Original title: ALMANACS: A Simulatability Benchmark for Language Model Explainability
Authors: Edmund Mills, Shiye Su, Stuart Russell, Scott Emmons
In this article, the authors discuss the challenge of measuring the effectiveness of language model explainability methods. While many methods have been developed, they are often evaluated on different tasks, making it difficult to compare their performance. To address this issue, the authors propose ALMANACS, a benchmark for evaluating language model explainability.
ALMANACS focuses on simulatability, which measures how well explanations improve the prediction of a model’s behavior on new inputs. The benchmark includes twelve scenarios related to safety, such as ethical reasoning and advanced AI behaviors. These scenarios are designed to elicit specific behaviors from the models and have a distributional shift between training and testing data to encourage accurate explanations.
Using ALMANACS, the authors evaluate several explanation methods, including counterfactuals, rationalizations, attention, and Integrated Gradients explanations.
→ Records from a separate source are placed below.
Calculated properties

GGA-PBEsol run on Nb3Ru2Al [P4/mmm, no. 123] finished: D(E) averaged from about 0.2 eV below to about 0.2 eV above EF = 0.778 states/eV per atom, arithmetic mean of the Voigt and Reuss shear moduli = 74.20 GPa, Young's modulus E in the Hill approximation = 197.1 GPa, C11 = 353.7 GPa, C12 = 102.2 GPa, C13 = 143.8 GPa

Simulation summary

DFT-LDA gives a (1 1 0)-oriented surface of fluorite-type CoSi2 (7.5 Å thin film) a DOS near EF (about ±0.2 eV) of 0.637 states/eV per atom. DFT (PBEsol) predicts that a neutral B antisite on the C site (B_{C}) in a sheet of B6C3SeS2 (36 atoms per supercell) (remark: doubtful: the moment doesn't fit the electron count, so bands are partly filled on this k-mesh) has a total spin magnetic moment of the cell of 0.556 μB and a maximum local spin moment of 0.030 μB. DFT (PBE) predicts that Pt2GeSi (Pmn21) (remark: doubtful: it includes the strain energy of another functional's geometry) has an E_form of -0.55 eV per atom. PBE0@PBE gives a (1 0 0)-oriented surface of ordered Sn0.5Si0.5O2 (Pmn2_1, no. 31) (7.4 Å thin film) a calculated energy gap of 2.98 eV.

Calculated properties

Q: What does r²SCAN+rVV10 give for Sc2GeTe4 [R-3m, No. 166]?
A: The net moment is 0.0 μB per atom.

Task: estimate the r²SCAN+U result for Li12Fe4SbO32H4P7 [P1, No. 1] (remark: the magnetic order is undecided).
Answer: net moment 0.0 μB per atom

Task: estimate the B3LYP result for Au31CuS16 [R-3m, No. 166].
Answer: net moment 0.0 μB per atom

Task: estimate the r2SCAN result for Ca2Cu4GaSi3 [P4mm].
Answer: net moment 0.0 μB per atom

Calculated properties

Formula; Symmetry; Case; Theory; Remark; Result
Ga3Al3Te2SeS3; P31m; -; rVV10; -; cell volume per atom 26 A^3/atom
CsRb2NbSe3Te; Cm; +2% strain applied along the [010] axis; HISS; without LO-TO splitting; highest phonon wavenumber at q = 0 (without LO–TO splitting) 330 cm⁻¹
BaMgAl3; F222; -; MS2; -; cell volume per atom 25 A^3/atom
ZrSn2S2Se4; P3m1; -1.2% strain applied along the [0001] axis; HSE06+D3(BJ); -; "calculated min. direct gap 1.535 eV; E(ε) − E(0) 0.466 meV/atom; applied uniaxial stress (σ > 0 for tension) -0.550 GPa"
Pb3SeO4I2; Amm2; -; PBEsol; -; "lowest Γ-point phonon frequency excluding acoustic modes (imaginary reported as negative) 29.97 cm⁻¹; relative permittivity ε_r (electronic contribution, averaged over directions) 7.465; direction-averaged n(0) 2.732"
Nb2Pd3Pt3; C222; -; RPA@r2SCAN; -; formation energy per atom -0.6 eV per atom
Sr2Y2O5; C2/m; -; AM05; -; cell volume per atom 16 A^3/atom
MgPt5; Cmmm; -; PBEsol; -; formation energy per atom -0.4 eV per atom
Cd3HgSTe3; Pm; at 1.5 GPa; HSE06; without LO-TO splitting; highest phonon wavenumber at q = 0 (without LO–TO splitting) 256 cm⁻¹
TiRhPtIn; I-4m2; -; PET-OMat-S (machine-learned potential); -; "elastic constant C44 73.35 GPa; isotropic Poisson ratio (VRH) 0.332; polycrystalline longitudinal sound velocity 4.647 km s⁻¹; aggregate shear-wave velocity V_S 2.330 km s⁻¹; Debye temperature from elastic constants 307.3 K"
Ca6SnPbNF; F-43m; -; B3PW91; -; calculated band-gap energy 1.0 eV
Cs2MoF5; P4/mmm; -; TPSS; not the ground state; largest atomic spin magnetic moment 2.566 Bohr magnetons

Within evGW0@r²SCAN, a Ge dopant on a S site (site 1 of 3) in wurtz-stannite AgCd2GaS4 (1-in-16 replacement) (remark: doubtful) is found to have a theoretical widest gap near the Fermi level of 1.132 eV. Experimentally, undoped AgCd2GaS4 (Pmn21) has a band gap of 2.28 eV (single crystal, 297 K, optical absorption edge).
A neutral O vacancy in HNiOF in R3m (28-atom cell) was studied in r²SCAN, where its theoretical widest gap near the Fermi level equals 1.871 eV and its theoretical gap between filled and empty levels equals 1.871 eV.
Within vdW-DF-cx, an Y dopant on a Mo site in 3R-molybdenum(IV) sulfide in R3m (1-in-12 replacement) is found to have a theoretical widest gap near the Fermi level of 0.394 eV and a theoretical gap between filled and empty levels of 0.000 eV.
As substituting for Te (site 3 of 3) in a sheet of ScSb5Se6Te3 (1 in 9) was studied in SCAN+rVV10, where its theoretical widest gap near the Fermi level equals 0.942 eV and its theoretical gap between filled and empty levels equals 0.000 eV.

Formula, Symmetry, Functional, "Normalized volume derivative of the magnetic moment, (V/M)(dM/dV)", Bulk modulus [GPa]
Y5Ru2Pt, I4/mcm, r²SCAN, 7.10, 72.1
Ba3NiSn2O9, P-3m1, r²SCAN+U, 6.15, 111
DFT results

crystal & space group & case & theory & remark & result \\
\hline
HInS & Pm & -2% uniaxial deformation along [001] & r2SCAN+D3(BJ) & - & E_strained − E_unstrained 1.809 meV/atom; tension-positive uniaxial stress -1.218 GPa \\
GaSSeTl & P63mc & +3.6% uniaxial deformation along [11-20] & rev-vdW-DF2 & - & E_strained − E_unstrained 5.367 meV/atom; tension-positive uniaxial stress 1.801 GPa \\
Co2Ni3Si10 & Immm & ε_biax = +2.4% in the (001) plane, all other strains zero & GFN1-xTB (tight binding) & - & E_strained − E_unstrained 12.39 meV/atom; average in-plane normal stress (+ tensile, − compressive) 5.329 GPa \\
Sb4Te3 & R-3m & -4.5% uniaxial deformation along [11-20] & LDA+SOC & doubtful: it relaxed to a cell whose proportions differ from the given one's by over 8% & E_strained − E_unstrained 9.437 meV/atom; tension-positive uniaxial stress -2.220 GPa \\
ordered ZrS0.2Se1.8 & P3m1 & (0001)-plane biaxial strain: -3% & rVV10 & - & E_strained − E_unstrained 19.49 meV/atom; average in-plane normal stress (+ tensile, − compressive) -4.063 GPa \\
Ba2O6SeZn & Fm-3m & +1.2% uniaxial deformation along [001] & r2SCAN & - & E_strained − E_unstrained 0.297 meV/atom; tension-positive uniaxial stress 0.753 GPa \\
CdHgTe4Zn2 & Pm & ε_biax = +2.4% in the (001) plane, all other strains zero & Stillinger-Weber (force field) & - & E_strained − E_unstrained 11.71 meV/atom; average in-plane normal stress (+ tensile, − compressive) 2.436 GPa \\
Cu2O2Sr & I41/amd & (100)-plane biaxial strain: -1.5% & rigid-ion Morse (force field) & - & E_strained − E_unstrained 3.830 meV/atom; average in-plane normal stress (+ tensile, − compressive) -3.110 GPa \\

Calculated properties

compound & symmetry & system & method & remark & result \\
\hline
CsRb3Sr2Ca2As4 & Fmm2, #42 & at 1.5 GPa & r²SCAN0 & - & theoretical band gap 2.83 eV \\
Cu3ZnO4 & P-43m, #215 & - & PBEsol+DMFT & - & largest lasting moment of a d shell in the paramagnet 0.937 μB; largest instantaneous moment of a d shell 0.973 μB \\
ScGa4N5 & I-4m2, #119 & - & r²SCAN & without LO-TO splitting & highest zone-center phonon frequency 733 cm-1 \\
Hg3Mg3Se5Te & P3m1, #156 & - & r²SCAN & - & density 5.703 g/cm³; mean distance to the nearest neighbour 2.628 Å; lattice constant a 4.356 Å; lattice constant c 21.21 Å; mean distance from the Hg site to its 4 nearest neighbours 2.691 Å \\
NaInI4 & I-4, #82 & - & GGA-PBEsol & - & lowest optical phonon at the zone centre (negative if imaginary) 19.61 cm⁻¹; mean electronic relative permittivity 3.549; long-wavelength refractive index (mean over directions) 1.884; birefringence (extraordinary less ordinary index) 0.022 \\
CaCuCN & P4/nmm, #129 & - & r²SCAN & - & volume 11.5 Å³/atom \\
TaZnGe2 & P4/mmm, #123 & - & rev-vdW-DF2 & - & formation energy 0.10 eV/atom \\
Zr3MoC2N2 & P-6m2, #187 & - & r²SCAN & - & resistivity from phonons at 300 K (in the basal plane) 49.24 μΩ cm; resistivity from phonons at 300 K (along c) 50.40 μΩ cm; electron-phonon coupling constant λ 0.353; electrons' mean free path at 300 K 7.277 nm \\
Calculated properties

## Rh2Sb (space group Pnma)
PET-OMat-S (machine-learned potential) results
atomic volume: 16 Å^3/atom
expt.: volume 15.89 Å³/atom (diffraction)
{"compound": "monoclinic Cu₂HgIn₂Se₅", "space_group": "Cm", "method": "HSE", "hole effective mass m_h* harmonically averaged over directions [m₀]": 0.194}
{"compound": "tetragonal PdAuCu", "space_group": "I4mm", "system": "at the lattice parameters of PdAuAg", "method": "SOGGA11", "density of states N(E) averaged over approximately E_F ± 0.2 eV [states/eV per atom]": 0.475, "average electron speed at the Fermi level [10⁵ m/s]": 6.813}
{"compound": "monoclinic VW₂", "space_group": "C2/m", "method": "r²SCAN", "formation energy from the elements [eV per atom]": -0.10}
{"compound": "cubic barium silicide", "system": "+1% equibiaxial strain in (111)", "method": "HISS", "volume [Å^3/atom]": 25.5, "expt.": "unstrained BaSi2 (P-3m1): volume = 25.20 Å³/atom (diffraction)"}
{"compound": "CaMg5N2Bi2", "space_group": "I4/mmm", "method": "r²SCAN", "hole effective mass m_h* harmonically averaged over directions [m₀]": 0.133, "G_VRH [GPa]": 60.17, "Young's modulus E in the Hill approximation [GPa]": 143.2, "Γ-point frequency of the computational cell's topmost phonon branch [cm^-1]": 460.6, "isotropic Poisson ratio (VRH)": 0.190, "longitudinal wave velocity of the polycrystalline aggregate [km/s]": 5.291}
{"compound": "monoclinic LaAuSO₂", "space_group": "P2₁", "method": "r²SCAN", "formation energy from the elements [eV per atom]": -1.61}
{"compound": "monoclinic Sc₄InAlN₆", "space_group": "C2/m", "method": "GGA-PBEsol", "formation energy from the elements [eV per atom]": -1.50}
{"compound": "monoclinic NbMoSi₄", "space_group": "C2/m", "method": "GGA-PBEsol", "bulk modulus B [GPa]": 200}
Simulation summary

scalar-relativistic r2SCAN gives an isolated pair of neutral Ru and Cd atoms (lowest electronic state found, relative to the separate atoms) (remark: not checked against measurements) an interaction energy (2.4 Å apart) of -0.336 eV and an interaction energy (2.6 Å apart) of -0.596 eV.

Calculated properties

CoY<sub>3</sub>O<sub>6</sub> in Cmc2<sub>1</sub>, gap: G0W0, wavelength: 193, period: 100, width: 30, height: 150 / r2SCAN with the gap of VASP's G0W0@r2SCAN, with independent particles / optical constant n of the film at a wavelength of 193 nm: 2.05 / film k at 193 nm: 0.39
Sb<sub>2</sub>TeI in R-3m, gap: own, wavelength: 193, period: 100, width: 30, height: 150 / r2SCAN+rVV10, with independent particles / optical constant n of the film at a wavelength of 193 nm: 0.93 / film k at 193 nm: 1.48
ScSbO<sub>4</sub> in Cmmm, gap: G0W0, wavelength: 193, period: 100, width: 30, height: 150 / r2SCAN+rVV10 with the gap of G0W0@r2SCAN, with independent particles / optical constant n of the film at a wavelength of 193 nm: 2.29 / film k at 193 nm: 0.16
Ru2Al3 in I4/mmm, gap: HSE06, wavelength: 193, period: 100, width: 30, height: 150 / r2SCAN, with independent particles / optical constant n of the film at a wavelength of 193 nm: 2.60 / film k at 193 nm: 2.16
NaI<sub>3</sub>O<sub>8</sub> in P-4, gap: HSE06, wavelength: 193, period: 100, width: 30, height: 220 / r2SCAN with the gap of HSE06, with independent particles / optical constant n of the film at a wavelength of 193 nm: 2.27 / film k at 193 nm: 1.15
stoiberite (V<sub>2</sub>Cu<sub>5</sub>O<sub>10</sub>), gap: own, wavelength: 193, period: 100, width: 30, height: 150 / r2SCAN+U, with independent particles / optical constant n of the film at a wavelength of 193 nm: 1.55 / film k at 193 nm: 1.13
CdLa<sub>2</sub>Ge<sub>3</sub> in Pnma, gap: HSE06, wavelength: 193, period: 100, width: 30, height: 150 / PBEsol, with independent particles / optical constant n of the film at a wavelength of 193 nm: 1.06 / film k at 193 nm: 2.21
Zn2SiS4 in I-4, gap: G0W0, wavelength: 193, period: 100, width: 30, height: 150 / r2SCAN with the gap of G0W0@r2SCAN, with independent particles / optical constant n of the film at a wavelength of 193 nm: 3.25 / film k at 193 nm: 1.35
V<sub>2</sub>Ti<sub>3</sub>Ge<sub>3</sub> in P6<sub>3</sub>/mcm, gap: HSE06, wavelength: 193, period: 100, width: 30, height: 150 / r2SCAN, with independent particles / optical constant n of the film at a wavelength of 193 nm: 2.16 / film k at 193 nm: 2.28
GeSiS<sub>3</sub> in P2<sub>1</sub>/c, gap: HSE06, wavelength: 193, period: 100, width: 30, height: 300 / r2SCAN with the gap of HSE06, with independent particles / optical constant n of the film at a wavelength of 193 nm: 2.55 / film k at 193 nm: 1.72
FeHoC<sub>2</sub> in Amm2, gap: HSE06, wavelength: 193, period: 100, width: 30, height: 150 / PBEsol, with independent particles / optical constant n of the film at a wavelength of 193 nm: 1.91 / film k at 193 nm: 1.68
In<sub>2</sub>IrLa in Cmcm, gap: HSE06, wavelength: 193, period: 100, width: 30, height: 150 / PBEsol, with independent particles / optical constant n of the film at a wavelength of 193 nm: 1.34 / film k at 193 nm: 2.10
MgMo2O4 in Fd-3m, gap: own, wavelength: 193, period: 100, width: 30, height: 150 / r2SCAN+U, with independent particles / optical constant n of the film at a wavelength of 193 nm: 2.72 / film k at 193 nm: 0.49
V<sub>2</sub>SrO<sub>5</sub> in Pmmn, gap: G0W0, wavelength: 193, period: 100, width: 30, height: 150 / r2SCAN+U with the gap of VASP's G0W0@r2SCAN, with independent particles / optical constant n of the film at a wavelength of 193 nm: 2.57 / film k at 193 nm: 0.88
Fe<sub>3</sub>ScSi<sub>2</sub> in Pmmn, gap: HSE06, wavelength: 193, period: 100, width: 30, height: 150 / r2SCAN, with independent particles / optical constant n of the film at a wavelength of 193 nm: 1.80 / film k at 193 nm: 1.97
Th3SiBi2 in Fddd, gap: HSE06, wavelength: 193, period: 100, width: 30, height: 150 / r2SCAN, with independent particles / optical constant n of the film at a wavelength of 193 nm: 1.09 / film k at 193 nm: 2.60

Unfortunately, the results show that none of these methods outperform the control group without explanations when averaged across all topics. This suggests that developing an explanation method that truly aids simulatability in ALMANACS remains a challenge.
In conclusion, this article highlights the need for standardized benchmarks like ALMANACS to compare language model explainability methods. The results also indicate that further research is required to improve the effectiveness of these methods in aiding model understanding and behavior prediction.